I’m new to unreal engine and try to find a way to take the image of the enviroment as observation (like human looking at the enviroment) with some others numeric observations and output the actions. But in the Interator, Event Setup Observations node, there is nothing like image, is it not supported yet?

It’s not currently supported because it’s something we want to discourage at the time being. Images pretty much need to be processed on the GPU and its not realistic to render a complex game on the GPU and do ML inference on the same GPU.

We will probably add it in the future but right now we want to encourage users to use ground truth information, i.e. game state directly.

Let me know what you think.

1 Like

Thank for your reply. Really looking forward for the future functions as i think the agents should work with the same amount of information as human

1 Like

Technically you could add it yourself in user space. If you sub-class the observation types, you can make a new one for images without needing to modify the plugin content itself.

The harder part would be adding in the 2d convolutions…

1 Like

Correct me if i’m wrong but the image is numerical matrix, then you can transform it to suitable (H,W,C), why is it hard?
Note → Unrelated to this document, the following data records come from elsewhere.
Q: What does an ML model of a dielectric-dependent hybrid + spin-orbit coupling give for the β-Ga2O3–β-Ga1.5In0.5O3 heterointerface grown on β-Al0.25Ga1.75O3(−201) (remark: this method failed a lab check)?
A: The hole barrier from the first layer into the second is -0.34 eV.

Task: estimate the ML model of a dielectric-dependent hybrid + spin-orbit coupling result for the β-Ga1.75In0.25O3–β-Al0.25In0.25Ga1.5O3 heterointerface grown on β-Al0.5In0.25Ga1.25O3(001) (remark: this method failed a lab check).
Answer: hole barrier from the first layer into the second -0.02 eV

Task: estimate the ML model of a dielectric-dependent hybrid + spin-orbit coupling result for the PbSnO3–CaZrO3 heterointerface grown on BaSnO3(001) (remark: this method failed a lab check).
Answer: hole barrier from the first layer into the second 0.84 eV

Task: estimate the ML model of a dielectric-dependent hybrid + spin-orbit coupling result for the β-Al1.25In0.25Ga0.5O3–β-Al1.5In0.25Ga0.25O3 heterointerface grown on β-Al0.75In0.25GaO3(010) (remark: this method failed a lab check).
Answer: hole barrier from the first layer into the second 0.05 eV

formula, symmetry, theory, result
GePd₂Pt, No. 69, ML-r2SCAN meta-GGA, formation energy from the elements -0.4 eV per atom
AgSc₂Ta, No. 123, ML-DFT-LDA, bulk modulus B_0 102 GPa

Estimates, from a fitted model

# ML-estimated elastic constant C11 [GPa]; ML-estimated formation enthalpy [eV/atom]; ML-estimated room-temperature thermal conductivity [W/(m K)]; ML-estimated atomic volume [Å³ per atom]
EuTi0.97Nb0.03O3 = 320, -3.46, 4.0, 11.98
ErV2 = 120, 0.01, 9, 18.75
BCa2MgRh3Sn4 = 160, -0.65, 11, 19.48
BaHf3O7 = 280, -3.78, 2.5, 13.46
Au10B4BaGe2Na = 140, -0.15, 11, 17.05
Cs0.6Rb0.4Br = 32, -2.08, 0.8, 41.2
Hf0.8648Zr0.0552Se = 190, -1.33, 2.4, 19.89
Mg0.97Mn0.03O2H2 = 160, -1.90, 14, 8.18
RbNiCl2.96Br0.04 = 39, -1.56, 1.1, 24.8
Mg2C = 270, -0.06, 20, 13.51
KAg2Br3 = 31, -0.99, 0.29, 29.2
Ba3N2 = 61, -0.67, 1.1, 27.6
CeRh4Sb12 = 170, -0.47, 2.6, 23.6
B9MnOs6Zn = 490, -0.26, 22, 10.04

It might be hard to add those operations in without having to modify that part of the plugin. I haven’t put a ton of thought into if that portion of the code is easily extensible or not. The actual content isn’t as concerning.

1 Like

I absolutely could be wrong, but I’m wondering if there isn’t a slight misunderstanding happening.

I’m wondering, Allen.The.Alien, if you are thinking of just inputting the pixel data directly without performing convolutions.

While doable, it will not be particularly efficient and there will be issues with the large increase in the size and complexity of the model. Even a 256x256 image per frame will dominate the other data that is passed to the model without some sort of transformations of the data with either convolutions or attention.

Rendering the images at a resolution similar to human sight would make it rather difficult to train and inference due to the sheer size of the data, then you have to account for the number of agents rendering that image per frame.

At the moment, it would probably be simpler and more effective to use raycasts that pass only the information the agent needs to learn and nothing more. There will be a lot of information that is passed through images that will be unusable or even detrimental to the model’s performance.

If I’m misunderstanding, let me know.